Advice from The Strad Archive on preparing, applying and drying varnish for best results
It is clear that the ancient violin makers and painters employed oil-based varnishes. There is no ‘ideal’ varnish, however. Stradivari often varied its features depending on momentary taste or delivery terms; and it cannot be said that his varnish is ‘better’ than that of a well-preserved Amati.
Nevertheless, the varnishes used by the old makers did have similar characteristics.
Claudio Rampini, The Strad, March 1995
There are two general strategies for laying on violin varnish – a few relatively thick coats, or many thin ones. Spirit varnishes, which tend to dry quickly by evaporation, can’t be relied on to flow out, so are best applied in numerous thin layers.
This allows considerable control over the thickness, colour and evenness of the film, but the surface, if not rubbed completely smooth, tends to be a charmless cross-hatching of brush marks.
Texture may be regained over time as residual solvent is lost and the varnish shrinks to show the texture of the wood. Nicks, dents and craquelure may also add to the effect. Oil media, by contrast, dry much more slowly and can be pulled out in relatively thick layers.
How usable these varnishes are is highly dependent on their formulation: not just the ingredients and their proportions, but everything from how they are cooked to the temperature of the room in which they are applied.
Joseph Curtin, The Strad, May 2003
An oil varnish soaks down thoroughly into the slender crevices and pores between the fibres of the wood. On the other hand a spirit varnish simply overlies it, and adheres like a skin which can be peeled off. The oil becomes practically an integral part of the wood; both welding together, as it were. Oil varnish possesses the merit of spreading evenly and uniformly if the temperature is warm. The film does not produce ruptures of inequalities. Spirit varnish, however, contracts at various parts under similar conditions; and in doing so leaves scattered crevices, which may connect together and produce a network of defects.

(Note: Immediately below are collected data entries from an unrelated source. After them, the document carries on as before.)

We ran TASK on r2SCAN+rVV10 geometries on a shorted metal-ferroelectric-metal structure of Pca2_1 Hf₀.₅Zr₀.₅O₂(001) with Ti-terminated TiN(111) as top and bottom electrodes (8 cation planes thick, ordered alloy, rock-salt TiN strained to fit the film, abrupt single-domain model, polarization counted from cubic fluorite, with 1/2 N added for each outermost cation at its top interface, at the top electrode) (remark: the same calculation in r2SCAN+rVV10 missed its lab check; a band edge is near the Fermi level in r2SCAN+rVV10, so carriers may spill into the film; includes any change in the interface's bonding) and found that its change in the electron barrier on polarization switching (pointing away from the electrode minus toward it) is 1.08 eV.
We ran r2SCAN on an N dangling bond (backed by two Si) near the interface of Si3N4 on the polar faces of Al0.25Ga0.75N (5.2 Å into the amorphous Si3N4 from interface 1, the metal face, (0001), of Al0.25Ga0.75N against Si3N4, total charge +1, reaction: N-H + H on an anion → bare N + H2) (remark: one path at one site in one model; the bonds that change differ from those named; not checked against measurements) and found that its energy of the initial state relative to the neutral dangling bond alone, H2 in the gas and a hole at the valence edge of Al0.25Ga0.75N is -4.57 eV and its energy of the final state relative to the neutral dangling bond alone, H2 in the gas and a hole at the valence edge of Al0.25Ga0.75N is -0.87 eV.
We ran r2SCAN on r2SCAN+rVV10 geometries on a Cl atom (in Cl4Ta; bonded to Ta) of the adsorbed product of the step O-H* + TaCl5 → O-TaCl4* + HCl on SiO₂(101) (α-cristobalite, single SiOH: 4.9 nm⁻²) (adsorbed at a surface density of 0.61 × 10¹⁴ per cm²) (remark: the product may have lower forms) and found that its Bader charge of Cl (ground state) is -0.47 e, its Bader charge of Cl (with the core hole, counting its charge) is 0.14 e and its adsorbate's gain of Bader electrons with the core hole (which overstates the charge transfer) is 0.18.
When bcc W(110) roughened by a compact island of about half a monolayer of its own atoms (in-plane cell area 114 Å²) is calculated with r2SCAN (remark: not checked against measurements), the fraction of reflected electrons that keep their in-plane wavevector is 0.31 and the fraction of electrons reflected into another band is 0.35.
When acac adsorbed on Ir(111) (acac: acetylacetonate) is calculated with rev-vdW-DF2 (remark: this method missed its lab check), the formation energy (against CH4(g), H2O(g) and H2(g)) is 4.19 eV.
When the etch step (*C)3SiH + H2O(g) + H2O(g) → (*C)3Si(OH) + H2(g) + H2O(g) (H2O replacing H, with a second H2O as the proton's relay) on 4H-SiC(0001), with one H on each top Si atom (0.98 nm² cell) is calculated with r2SCAN+rVV10 (remark: on the hexagonally stacked one of this polytype's two terraces), the highest occupied level of the slab (before the step, relative to vacuum) is -6.13 eV, the lowest unoccupied level of the slab (before the step, relative to vacuum) is -3.29 eV and the change in the cell's outward dipole (at the transition state, from the surface before the step) is 0.43 e Å.
We ran PBEsol on rescaled r2SCAN geometries (VASP) on S substituting for P at the (110) antiphase boundary in gallium(III) phosphide (F-43m, no. 216) (laterally shifted from the ideal geometry, q = +1, referenced to the corresponding bulk site) (remark: not checked against measurements) and found that its site energy (1.0 Å from the fault's middle, beside 1 P and 3 Ga) is 0.519 eV and its site energy (2.9 Å from the fault's middle, beside 4 Ga) is -0.059 eV.
When a surface Cu atom (bonded to H and 9 Cu, and to Ge of the adsorbate; 0.1 Å above the adsorbate-free surface's top heavy atom; one of 2 alike) beside intact adsorbed GeH2 on bare Cu(111) (coverage 1.14 per nm²) is calculated with PBEsol ΔSCF on r2SCAN+rVV10 geometries (remark: its lab check passed, but had no case like this; at best metastable, as a reacted form is lower), the core-level Cu 2p3/2 binding energy (from the Fermi level, calibrated to one measured line) is 932.97 eV and the core-level Cu 2p3/2 binding-energy shift (relative to the substrate's own line) is 0.16 eV.
We ran LAK on r2SCAN geometries on an O atom (bonded to 2 In, 1 Ga and 1 Zn; 2.99 Å from the defect) at an O vacancy holding two H (charge +2; as one H on metal and a hydroxyl; the missing O was bonded to 1 In, 1 Ga and 1 Zn; nearest metals Ga at 1.8 Å, In at 2.4 Å, Zn at 2.5 Å, Zn at 3.0 Å and Ga at 3.6 Å) in amorphous InGaZnO4 (remark: such values missed their lab check; a learned potential made the glass) and found that its quadrupole coupling C_Q of ¹⁷O is -1.93 MHz.
When S on the Al site at the (101)[010] symmetric tilt grain boundary in θ-CuAl₂ (area per solute atom of 0.92 nm²) is calculated with PBEsol (remark: not checked against measurements; a lower structure of the clean boundary exists), the Rice-Wang change in the work of separation per solute atom (negative if embrittling) (solute left where the cleavage finds it) is -0.61 eV.
When Ti(CH₃NCH₂)(N(CH₃)₂)Cl₂/Al-terminated Al₃Ti(110) is calculated with optB88-vdW//rev-vdW-DF2 (remark: the same calculation in rev-vdW-DF2 missed its lab check), the formation energy (against Ti(s), CH4(g), NH3(g), HCl(g) and H2(g)) is -1.86 eV.
When the gas-phase dissociation SiBr(NMe2)⁺ → SiBr⁺ + NMe2 is calculated with ωB97M-V//ωB97X-D3(BJ) (remark: not checked against measurements), the dissociation energy at 0 K is 2.61 eV.
When a substitutional Mo impurity at a lattice site 4.6 Å beneath the (111) surface of Pt is calculated with RPBE on rescaled rev-vdW-DF2 geometries (remark: the same calculation in rev-vdW-DF2 missed its lab check on pure metals), the substitution energy (Mo taken from solid Mo, Pt returned to solid Pt) is -1.76 eV.
We ran HSE06 on Co on Se's site in free-standing monolayer 2H-MoSe2 (remark: a hybrid suits the metal reservoir poorly; a lower bound, as the guest's own compounds aren't counted; not checked against measurements) and found that its formation energy when neutral (Mo-rich, with Co from hcp Co) is 2.03 eV and its formation energy when neutral (Se-rich, with Co from hcp Co) is 3.18 eV.
We ran transition-state theory on r2SCAN+rVV10 on one triplet O2 molecule in organosilicate glass (SiCOH) with 25% of its bridges as Si-CH₂-Si (Si₃₂C₁₆O₄₈H₃₂ model) (at the bottleneck of one cell, ring of 8 Si, 2 C and 6 O atoms, centered 1.67 Å from the nearest atom of the unperturbed glass, shortest contact O–H 2.32 Å) (remark: not checked against measurements; the glass is a bond-switching model; the search can miss sites where the gas takes an electron or reacts; uncertain by an order of magnitude or more; a real film may be far more permeable) and found that its log10 of the permeability in mol/(m s Pa) (that cell's, dilute gas, 25 °C) is -21.6, its log10 of the permeability in mol/(m s Pa) (that cell's, dilute gas, 200 °C) is -19.0 and its log10 of the permeability in mol/(m s Pa) (that cell's, dilute gas, 400 °C) is -17.6.
When a Zn atom (bonded to 4 O; 3.59 Å from the defect) at an O vacancy (charge +2; the missing O was bonded to 4 Zn; nearest metals Zn at 2.4 Å, Zn at 2.5 Å, Zn at 2.6 Å, Zn at 2.6 Å and Zn at 3.3 Å) in amorphous In-Zn mixed oxide with a molar In-to-Zn ratio of 1:3 is calculated with r2SCAN (remark: not checked against measurements; a learned potential made the glass; includes a lasting rearrangement of the glass; without the cell's charged background, about 0.2 eV higher per unit of positive charge; with the core hole its sign may differ), the initial-state Zn 1s binding-energy shift (relative to its element's mean in the defect-free film) is -0.14 eV and the initial-state Zn 1s binding-energy shift (relative to the same atom without the defect) is -0.44 eV.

James Scott, The Strad, February 1916
Varnish should flow from the brush but care must be taken that it does not set so quickly that it cannot be smoothed. Some varnishes take a while to dry between coats. Make sure you do not apply a further coat too soon and spoil your work. Some instruments have a ‘tacky’ feel about them even though varnished years ago: this is not good varnish. The finished film when dry should not be soft, chippy or prone to craze: the film must be firm yet yielding to the vibrations of the wood. These characteristics are to be found only in oil-based varnishes.
Dennis G. Plowright, The Strad, November 1996
Before applying varnish, it is important to have a good foundation. Successful varnishing results from a well-prepared wood surface, with the highly coloured varnish applied close to the surface. A primer and sealer combination exposed to UV light provides good wood colour and preparation for a mineral ground coat that I apply to fill the pores, protect the wood and provide an even foundation for varnishing.
I use Koen Padding’s five-step system, which incorporates colour in the primer and mineral ground, not just in the varnish. Wood colour and surface texture dramatically affect the final outcome and should be treated with the same care as the varnish applications.
William Scott, The Strad, February 2009
It seems to me most extraordinary that numerous writers who give instructions on the correct way to varnish a fiddle should recommend filling up the pores of the wood with a priming of a resinous nature, such as gamboge dissolved in spirit. Resin has no resiliency whatever, and is the very antithesis of flexibility. If you take a thin sheet of gelatine and bend it almost double it will fly back to its original form when you let it go. A sheet of resin would break, because it is inflexible, non-resilient, and friable.
G. Rowley, The Strad, December 1916
We have formulated a new preparation method which produces a ground layer of pure silica with thicknesses similar to the ground layers found on old instruments. The preparation is based on mixtures of silicon ester and diatomaceous earth. Silicon esters are compounds of silica, carbon and hydrogren which, on contact with water, break down slowly into colloidal silica solution and alcohol.
The final product is waterproof, chemically neutral and free from reactions with its surroundings. When first applied, the fluid nature of the medium allows penetration into porous surfaces and in the gelatinous state it is highly adhesive.
Edward Odling, Nicholas Odling and Noelle Odling, The Strad, December 1998
The varnish that I generally use is formulated according to the analyses of classical Italian varnishes performed by Raymond White at the National Gallery, London. It’s essentially a solvent-free combination of linseed oil and Strasburg turpentine with little colour of its own, so I rely on ground pigments to create the tone I need.
Pigments such as madder, sienna and bone black have all been detected in Cremonese varnishes and – with the exception of the sienna, a suitably transparent example of which has eluded me – these are the ones that I use. Ready-made tube colours are popular with many makers, but are usually loaded with extenders, fillers and driers, to make them consistent with other colours in the manufacture’s range. Other makers prefer to make their own pigment, but I find this a laborious process.